In C++, a class can be derived from several base classes. Going back to our birds, let's make an observation—while flying birds have a lot in common with each other, they also have something in common with other flying animals, specifically, the ability to fly. Since flight isn't limited to birds, we may want to move the data and the algorithms related to processing flight into a separate base class. But there's also no denying that an eagle is a bird. We could express this relation if we used two base classes to construct the Eagle class:
class Eagle : public Bird, public FlyingAnimal { ... };
In this case, the inheritance from both base classes is public, which means that the derived class inherits both interfaces and must fulfill two separate contracts. What happens if both interfaces define a method with the same name? If this method isn't virtual, then an attempt to invoke it on the derived class is ambiguous, and the program doesn't compile. If the method is virtual and the derived class has an override for it, then there's no ambiguity since the method of the derived class is called. Also, Eagle is now both Bird and FlyingAnimal:
Eagle* e = new Eagle;
Bird* b = e;
FlyingAnimal* f = e;
Both conversions from the derived class into the base class pointer are allowed. The reverse conversions must be made explicitly using a static or a dynamic cast. There's another interesting conversion—if we have a pointer to a FlyingAnimal class that's also a Bird class, can we cast from one to the other? Yes, we can with a dynamic cast:
Bird* b = new Eagle; // Also a FlyingAnimal
FlyingAnimal* f = dynamic_cast<FlyingAnimal*>(b);
When used in this context, the dynamic cast is sometimes called a cross-cast—we aren't casting up or down the hierarchy (between derived and based classes) but across the hierarchy—between the classes on different branches of the hierarchy tree.

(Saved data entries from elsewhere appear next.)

Simulation summary

## cyclo[CCHCH(O)CHCH]* → cyclo[CCCH(O)CHCH]* + H* on Ru(10-11)
harmonic transition-state theory on rev-vdW-DF2 results
remark: this method missed its lab check on barriers
log10(k<sub>f</sub>/s⁻¹) at 200 °C: 4.7
log10(k<sub>f</sub>/s⁻¹) at 300 °C: 6.2
log10(k<sub>f</sub>/s⁻¹) at 400 °C: 7.3
300 °C reverse rate constant per site at unit coverages, log10(k/s⁻¹): 7.7

## rutile SnO<sub>2</sub> (P4<sub>2</sub>/mnm), mercury substituting for tin (Hg<sub>Sn</sub>), charge -2, atom: Sn with 6 O at 1.98 to 2.09 Å, 3.2 Å from the defect
PBEsol ΔSCF on r²SCAN geometries results
remark: such values missed their lab check, which had only other elements
Sn 3d core-level shift relative to the perfect crystal: -0.99 eV

## HfCuGe<sub>2</sub> (P4/nmm), at the r2SCAN equilibrium geometry
r2SCAN results
ρ₀λ product along a (constant mean free path approximation): 11.8 ×10⁻¹⁶ Ω m²
ρ₀λ product along c (constant mean free path approximation): 20.7 ×10⁻¹⁶ Ω m²
ρλ (constant λ, from direction-averaged σ): 13.8 ×10⁻¹⁶ Ω m²

## MoCl<sub>5</sub>/m-HfO<sub>2</sub>(-111) adsorption system, fluorinated surface with 18.3 fluorine atoms/nm², molecular adsorption, coverage 0.76 nm⁻²
ωB97M-V//r²SCAN+rVV10 results
remark: not checked against measurements; the surface is metastable, as it has a lower form; a bond of the surface opens
E<sub>ad</sub> (negative values indicate attraction to the surface): -1.05 eV

## O substituting for one Si atom at a depth of 4.9 Å in Ni/Si-terminated NiSi(111), off-site relaxation of O, indices for a cell with b < a < c
rev-vdW-DF2 results
remark: this method missed its lab check on pure metals; a whole plane shifted sideways, so it may depend on the slab's size
E<sub>f</sub>(O_Si) referenced to H<sub>2</sub>O(g) − H<sub>2</sub>(g) and solid Si: 2.98 eV

## gaseous WOBr4, name: tetrabromooxotungsten
ωB97M-V//ωB97X-D3(BJ) results
W 5d component of the MO hosting the attached electron after geometry relaxation of the anion: 68 %
Br 4p component of the MO hosting the attached electron after geometry relaxation of the anion: 30 %
r.m.s. radius of the attached electron's orbital in the geometry-optimised anion: 1.8 Å

## clean W(110), Mo(C6H6)2 adsorbed on a full inhibitor layer of butanethiol (bound by BuSH → C4H9* + S* + ½ H2; 2.7 per nm²), less one molecule per cell,, 1.48 nm² supercell
r²SCAN+rVV10 results
remark: the inhibitors move aside, over an unknown barrier
d<sub>min</sub>(Mo_molecule–S_inhibitor): 2.47 Å
closest Mo···W contact, Mo of the molecule to W of the surface: 2.47 Å
Mo height of the precursor above the pristine layer's top heavy atom: -2.5 Å
adsorbate net charge from Bader analysis: -0.63 e

## the reaction SiH3N(C(CH3)(NCH3))(CH3)* → SiH2N(C(CH3)(NCH3))(CH3)* + H* on Ru/Si-terminated CsCl-type RuSi(110)
harmonic transition-state theory on r²SCAN+rVV10//rev-vdW-DF2 results
remark: the same calculation in rev-vdW-DF2 missed its lab check on barriers; it probably has a faster way to split; no saddle was found on the path
log10(k<sub>f</sub>/s⁻¹) at 200 °C: 10.0
log10(k<sub>f</sub>/s⁻¹) at 300 °C: 10.6
log10(k<sub>f</sub>/s⁻¹) at 400 °C: 11.0
300 °C reverse rate constant per site at unit coverages, log10(k/s⁻¹): 8.6
common logarithm of the reaction probability per molecule striking the surface from the gas at 300 °C: 0.0

## hydrogenated amorphous silicon, with 10% H (modelled as H12Si108), one H2 molecule, at one cell's bottleneck, in a ring of 15 Si atoms, centred 1.4 Å from the nearest atom of the undisturbed glass, closest contact H to H 1.62 Å
r²SCAN+rVV10 results
remark: a learned potential made the glass; for the intact gas, which may also react with the glass
diffusion jump length λ: 5.4 Å
maximum displacement of any glass atom between the initial and final states of the hop: 0.1 Å
diffusion barrier of that individual hop from its less stable site, with coarser settings: 0.86 eV
hopping barrier for that one jump from its deeper minimum, using coarser settings: 0.87 eV

## dissociative electron capture by gaseous SiCl<sub>3</sub> to give SiCl<sub>2</sub> + Cl⁻
r²SCAN-D4//ωB97X-D3(BJ) results
remark: not checked against measurements
thermodynamic energy threshold E<sub>thr</sub> at 0 K: -0.43 eV

## bulk InP (F-43m) in which 1.56% of the phosphorus sites are occupied by selenium (impurity density 3.1×10²⁰ cm⁻³), periodically repeated neutral impurities, r2SCAN+rVV10 lattice of the pure host
r2SCAN results
remark: the same calculation in HSE06 missed its lab check
Δm*<sub>opt</sub>/m*<sub>opt</sub> due to SOC (rigid-band undoped host, same electron count): 0.0 %

## Al(CH<sub>3</sub>)F* → Al(CH<sub>3</sub>)* + F* on Rh(211)
harmonic transition-state theory on r²SCAN+rVV10//rev-vdW-DF2 results
remark: the same calculation in rev-vdW-DF2 missed its lab check on barriers; the slab's lower magnetic state isn't used
log10(k<sub>f</sub>/s⁻¹) at 200 °C: 4.9
log10(k<sub>f</sub>/s⁻¹) at 300 °C: 6.3
log10(k<sub>f</sub>/s⁻¹) at 400 °C: 7.3
300 °C reverse rate constant per site at unit coverages, log10(k/s⁻¹): 9.0

## a-InGaZnO<sub>4</sub> model prepared by cooling at 3 K/ps, O atom (neighbours Ga at 1.85 Å (which has 4 O), Ga at 1.88 Å (5 O), Zn at 1.94 Å (4 O)), sample 1, generated by quenching, no defect introduced, smeared by 1 eV, energy axis anchored to the peak position measured for ZnO
r²SCAN with half a core hole results
remark: such values missed their lab check; a learned potential made the glass
O K-edge onset energy (σ = 0.25 Mb): 532.91 eV
center of mass of the O K-edge XAS spectrum between 528 and 548 eV: 538.88 eV
oxygen K-edge absorption peak energy (1st of 3 peaks): 535.6 eV
O K-edge absorption peak energy (2nd of 3 peaks): 539.7 eV
O K-edge absorption peak energy (3rd of 3 peaks): 544.5 eV

## 2H-MoSe<sub>2</sub> (space group P63/mmc) with Ta replacing 2% of the Mo atoms (3.2×10²⁰ cm⁻³), non-SOC calculation, bulk layered phase, ordered array of charge-neutral dopants, undoped lattice constants from r2SCAN+rVV10
LAK on r²SCAN+rVV10 geometries results
remark: not checked against measurements
penetration of the Fermi level into the valence band: 0.161 eV
CBM position above E<sub>F</sub>: 1.200 eV

## gas-phase reaction Ta(iPr)F4 → TaF4 + iPr
ωB97M-V//PBE0-D3(BJ) results
BDE_298: 257.5 kJ mol⁻¹
reaction free energy at 298 K and 1 bar: 204 kJ mol⁻¹
reaction free energy at 500 K and 1 bar: 167 kJ mol⁻¹
reaction free energy at 700 K and 1 bar: 130 kJ mol⁻¹

## wurtzite GaN alloyed with Be and Zr at 16.7% and 16.7% of the cation sites, respectively, fully relaxed Ga<sub>32</sub>Be<sub>8</sub>Zr<sub>8</sub>N<sub>48</sub> supercell, one special quasi-random structure
LDA results
remark: not checked against measurements
lattice parameter a: 3.181 Å
lattice parameter c: 5.034 Å

## the gas-phase reaction ZrF4(NH3) → ZrF4 + NH3
r²SCAN-D4//PBE0-D3(BJ) results
remark: not checked against measurements
BDE_298: 91.4 kJ mol⁻¹

## BF<sub>3</sub>/TiN(100), clean surface, molecular adsorption, coverage 0.86 nm⁻²
r²SCAN+rVV10 results
remark: this method missed its lab check
E<sub>ad</sub> (negative values indicate attraction to the surface): -1.97 eV

## O_i in bcc Mo at the asymmetric Σ75 GB (3 -4 0)/(2 -11 10), 52.2°, site at rank 88 of 142 in descending stability according to a machine-learned interatomic potential, solute atoms per area 0.67 nm⁻²
r2SCAN results
nearest-neighbor O-Mo distance (shortest): 1.96 Å
Bader charge on the oxygen solute: -1.25 e
V<sub>Vor</sub> of solute O: 10.7 Å^3

## the gas-phase reaction ZnMe(CH2SiMe3) → ZnMe + CH2SiMe3
PBE0-D3(BJ) results
reactant Zn-C distance to the leaving group: 1.927 Å
total WMBO to the leaving ligand: 0.51
relaxed stretching force constant of the bond being broken: 223 N/m
Bader fragment charge of the leaving ligand before dissociation: -0.42 e
vertical bond dissociation energy, electronic energy only: 350 kJ mol⁻¹

## gas-phase dissociative electron attachment e⁻ + ZnEt(NMe2) → ZnEt + NMe2⁻
B2GP-PLYP-D3(BJ)//ωB97X-D3(BJ) results
remark: not checked against measurements
thermodynamic energy threshold E<sub>thr</sub> at 0 K: 2.45 eV

## Cl-loss channel forming IrClBr2⁻ in DEA to gaseous IrCl2Br2
r²SCAN-D4//ωB97X-D3(BJ) results
remark: not checked against measurements; a ground state's spin is unsure
thermodynamic energy threshold E<sub>thr</sub> at 0 K: -0.65 eV

## OH-terminated amorphous SiO<sub>2</sub> (4.1 OH nm⁻²), reaction O-H* + HfCp(NMe2)3 → O-Hf(C5H5)(NMe2)2* + HNMe2 (HfCp(NMe2)3 = (cyclopentadienyl)tris(dimethylamido)hafnium) at a full inhibitor layer of methanesulfonic acid (bound by MeSO3H + OH* → CH3SO3* + H2O; 3.4 per nm²), less one molecule per cell,, at a gas pressure of 10 Pa, in a 1.45 nm² simulation cell
transition-state theory on ωB97M-V//r²SCAN+rVV10 results
remark: not checked against measurements; an unconfirmed saddle; one patch of a glass that a learned potential made; the slab has a lower form; with estimated vibrations
Arrhenius activation energy of the reaction from the adsorbed state at 250 °C: 0.35 eV
log10 of the first-order rate constant for reaction of the adsorbed species, in s⁻¹, at 250 °C: 5.9
log10 of the reactive sticking probability at 250 °C: -6.5

## CO on Si-terminated NiSi<sub>2</sub>(111)
r²SCAN+rVV10//rev-vdW-DF2 results
remark: the same calculation in rev-vdW-DF2 missed its lab check on binding energies
ΔG<sub>ads</sub> (harmonic approximation, 200 °C, 10 Pa): 0.79 eV
ΔG<sub>ads</sub> (harmonic approximation, 300 °C, 10 Pa): 1.01 eV
ΔG<sub>ads</sub> (harmonic approximation, 400 °C, 10 Pa): 1.23 eV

Multiple inheritance is often maligned and disfavored in C++. Much of this advice is outdated and stems from the time when compilers implemented multiple inheritance poorly and inefficiently. Today, with modern compilers, this isn't a concern. It's often said that multiple inheritance makes the class hierarchy harder to understand and reason about. Perhaps it would be more accurate to say that it's harder to design a good multiple inheritance hierarchy that accurately reflects the relations between different properties, and that a poorly designed hierarchy is difficult to understand and reason about.

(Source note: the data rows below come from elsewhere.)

Computed values

Q: What does GGA-PBE give for Rh2P [Fm-3m]?
A: The ρ is 9.23 g/cm3, the formation energy with respect to competing phases is -190 meV atom⁻¹, the cohesive energy is 5.75 eV per atom and the density of states at the Fermi level is 0.33 per eV per atom.
Measurements on it find a density of 9.13 g/cm³ (cubic).

Q: What does HSE give for TiGeO4 [P21/c]?
A: The calculated energy gap is 3.23 eV.

Q: What does r2SCAN+rVV10 give for the tantalum nitride TaN [P-62m]?
A: The ρ is 14.34 g/cm3, the formation energy with respect to competing phases is -112 meV atom⁻¹, the cohesive energy is 8.00 eV per atom and the density of states at the Fermi level is 0.08 per eV per atom.
In the lab, it shows a density of 14.36 g/cm³ (hexagonal, theoretical density) and a cohesive energy of 7.8 eV per atom (hexagonal, atomization enthalpy at 298 K, thermochemical cycle).

Q: What does r²SCAN give for the platinum aluminum phosphide Pt5AlP [P4/mmm]?
A: The magnetic moment per atom is 0.00 μB/atom.

Q: What does r²SCAN give for the Hf-Cu-In compound HfCu4In [R-3m]?
A: The ΔEf is -0.14 eV per atom.

Task: estimate the r²SCAN result for the osmium boride Os2B3 [P63/mmc].
Answer: magnetic moment per atom 0.00 μB/atom

Task: estimate the r²SCAN result for LiTh2CCl2 [P-3m1].
Answer: ρ 7.51 g/cm3, formation energy with respect to competing phases 24 meV atom⁻¹, cohesive energy 5.37 eV per atom and density of states at the Fermi level 0.32 per eV per atom

Task: estimate the r²SCAN result for a (111)-oriented surface of Pd-Hg compound PdHg2 [P4/mmm].
Answer: work function φ 4.28 eV

Q: What does r²SCAN give for the lithium zinc gallium oxide LiZn2GaO4 [Pc]?
A: The average volume per atom is 11.2 Å³ per atom.

Q: What does r2SCAN+rVV10 give for Zn3PI3 [Pm]?
A: The magnetic moment per atom is 0.00 μB/atom.

Task: estimate the r²SCAN result for the lanthanum aluminum germanide LaAlGe [I41md].
Answer: ρ 5.61 g/cm3, formation energy with respect to competing phases -66 meV atom⁻¹, cohesive energy 4.61 eV per atom and density of states at the Fermi level 0.11 per eV per atom

Task: estimate the PBEsol result for C: diamond with 1 B and 1 S added, and 4 C removed, structure c4b95b.
Answer: energy relative to the initial configuration -0.35 eV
HfZrMoTe6 (P3m1) was studied in r²SCAN+rVV10, where its heat of formation equals -0.7 eV/atom.
Within SCAN, Mo2IrNi (Pmmm) (remark: doubtful: it includes the strain energy of another functional's geometry) is found to have a heat of formation of -0.2 eV/atom.
Within PBEsol, the Ti-Zn-Al compound Ti$_6$ZnAl (Pm$\bar{3}$, #200) is found to have a heat of formation of -0.2 eV/atom.
magnesium mercury zinc telluride (MgHg$_2$Zn$_3$Te$_6$) (P3m1, #156) was studied in PBEsol, where its heat of formation equals -0.4 eV/atom.
Within LDA, Au$_2$CdSiTe$_4$ (I$\bar{4}$2m, #121) (remark: doubtful: it includes the strain energy of another functional's geometry) is found to have a heat of formation of 0.0 eV/atom.
HfVCS (P-6m2) was studied in PBEsol+SOC (remark: doubtful: it includes the strain energy of another functional's geometry), where its heat of formation equals -1.1 eV/atom.
Within PET-MAD-S 1.6 (machine-learned potential), Sr$_2$NF (Fd$\bar{3}$m, #227) is found to have a heat of formation of -2.1 eV/atom.
Lu$_2$SiS (R$\bar{3}$m, #166) was studied in BEEF-vdW, where its heat of formation equals -1.3 eV/atom.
Simulation summary

## Cs3Bi2I6Cl3 (P-3m1)
r²SCAN+rVV10 results
G-modulus: 8 GPa
Young's modulus (Y): 20 GPa

## stetindite (cerium(IV) orthosilicate), (100)-oriented surface
r2SCAN results
E_surf: 0.78 J/m2

## Cu2ZnGeS4 (CZGeS) (#7), (010)-oriented surface
HSE06, as a correction to r²SCAN+rVV10 results
ionisation energy (IE) of the most stable crystal face calculated with HSE06: 5.87 eV
HSE06 electron affinity: 3.82 eV

## N2SeS2O2 (C2/c), Ge on N's site
r²SCAN+rVV10, against HSE06's band edges results
energy of the defect's acceptor level (E_VBM = 0): 1.32 eV
distance of the deepest charge transition level from the closer band edge: 0.99 eV

## Ga1 Ge2 Li5 O8 (#9)
r2SCAN results
average volume per atom: 10.5 Å^3/atom

## Cu2TiSe3 (copper titanium selenide) (#12)
r2SCAN results
r2SCAN-calculated ε_inf: 15.12

## V5InC2 (vanadium indium carbide) (#71)
r2SCAN results
G-modulus: 104 GPa
Young's modulus (Y): 267 GPa

## LiBiO3 (lithium bismuthate) (#148)
HSE06 results
net magnetic moment μ: 0.00 Bohr magnetons per atom

## SrHg2Te3 (strontium mercury telluride) (#9), (010)-oriented surface
the study of adsorption in HSE06+D4 (starting from r²SCAN+rVV10's structures) results
ΔE_S* (HSE06+D4): -0.02 eV

## (010) As1 P1 Si1 Zn1 surface (#9)
r2SCAN results
E_surf: 0.86 J/m2

## LaBiO2I2 (Pmma), (001) surface
band alignment in G0W0 (on r²SCAN's bands) results
IP (G0W0, most stable surface): 7.81 eV
electron affinity from one-shot GW: 3.69 eV

## YCu2Sb2 (yttrium copper antimonide) (#63)
r2SCAN results
net magnetic moment μ: 0.00 Bohr magnetons per atom

## (011) As1 O1 Pr1 surface (#44)
r2SCAN results
remark: on the O side of (011), N next to Pr, H to O
energy of dissociatively adsorbed NH3 with adjacent fragments, using the r²SCAN functional: -0.15 eV

## TmFe4Ge2 (thulium iron germanide) (#136)
r2SCAN results
remark: 4f moments left out
net magnetic moment μ: 1.40 Bohr magnetons per atom

## (0001) As1 K1 Mg1 O4 surface (#148)
r2SCAN results
E_surf: 0.20 J/m2

## YNiGa4 (Cmcm)
r2SCAN results
average energy of a set of vacancies: 0.76 eV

These concerns mostly apply to hierarchies that use public inheritance. Multiple inheritance can be private as well. There's even less reason to use multiple private inheritance instead of composition than there was to use single private inheritance. However, the empty base optimization can be done on multiple empty base classes and remains a valid reason to use private inheritance, if it applies:
class Empty1 {};
class Empty2 {};
class Derived : private Empty1, private Empty2 {
int i;
}; // sizeof(Derived) == 4
class Composed {
int i;
Empty1 e1;
Empty2 e2;
}; // sizeof(Composed) == 8
Multiple inheritance can be particularly effective when the derived class represents a system that combines several unrelated, non-overlapping attributes. We'll encounter such cases throughout this book when we explore various design patterns and their C++ representations.